Moreover, interpreting Lopez’s second category to include all improper uses of an instrumentality conflates Lopez’s second category with its first, which allows Congress to legislate to keep the channels of interstate commerce free from immoral or injurious uses. Because the mail fraud statute regulates the improper use of an instrumentality but in no way regulates and protects the instrumentality itself, I would hold that Lopez’s second category is inapplicable. Instead, I would evaluate the mail fraud statute under Lopez’s third category to determine whether the statute, as applied to PDS and Webb’s intrastate activities, has a substantial effect on interstate commerce.
II.
To constitute a proper exercise of Congress’ power over an intra-state activity under Lopez’s third category, the regulated activity must “arise out of or [be] connected with a commercial transaction, which viewed in the aggregate, substantially affects interstate commerce.” Lopez, 514 U.S. at 561, 115 S.Ct. 1624; see also United States v. Morrison, 529 U.S. 598, 611, 120 S.Ct. 1740, 146 L.Ed.2d 658 (2000) *261{“Lopez’s review of Commerce Clause case law demonstrates that in those cases where we have sustained federal regulation of intrastate activity based upon the activity’s substantial effects on interstate commerce, the activity in question has been some sort of economic endeavor.”).
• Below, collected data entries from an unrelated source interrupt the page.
Machine-learning estimates, not calculations

compound & symmetry & system & method & remark & result \\
\hline
monoclinic HfO2 & P2_1/c & complex of Nb at the Hf position and Be at the Hf position & ML-predicted HSE06 & - & binding energy of the complex ((Be(Hf)-Nb(Hf))^{2+} from Be(Hf)^{+} + Nb(Hf)^{+}, > 0 is attractive) 0.17 eV \\
theta-Al2O3 & - & complex of Ga at the O position and C at the O position & ML-HSE06 & shallow levels aren't counted & (7+/5+) thermodynamic transition level above the valence band edge 0.17 eV \\
ZrO2 & P42/nmc & W migration by the interstitial mechanism, tetragonal, charge +3 & surrogate HSE06 & - & migration barrier 2.65 eV \\
zinc-blende SiC & - & complex of a Co interstitial defect and Cl at the Si position & estimated HSE06 & - & binding energy of the complex ((Cl(Si)-Co(i))^{0} from Cl(Si)^{-} + Co(i)^{+}, > 0 is attractive) 1.89 eV \\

I have no difficulty concluding that the furtherance of schemes devised for the purpose of defrauding others can be viewed as economic activity within the meaning of Lopez and Morrison. See Gibbs v. Babbitt, 214 F.3d 483, 491 (4th Cir.2000) (“[Ejconomic activity must be understood in broad terms.”). Further, in the aggregate, the intrastate use of interstate carriers to further fraudulent schemes has a substantial harmful effect on interstate commerce.* Thus, I would hold that the mail fraud statute, as applied to PDS and Webb’s intrastate activities, is constitutional because the fraudulent mailings have a substantial effect on interstate commerce.
III.
Because I believe that Congress did not intend the mail fraud statute to regulate and protect private and commercial interstate mail carriers as instrumentalities, I disagree with the majority’s holding in Section III A. 2-4 that Lopez’s second category renders the mail fraud statute constitutional under the Commerce Clause. Nevertheless, because the regulated activity at issue has a substantial effect on interstate commerce and is, therefore, a permissible exercise of Congress’s Commerce Clause power under Lopez’s third category, I concur in the judgment. I also concur in the remainder of the opinion.

 This is illustrated by the fraudulent activity in this case, wherein PDS and Webb used their commercial relationship with VDOT to defraud prime contractors on VDOT projects, some of which involved federal highways.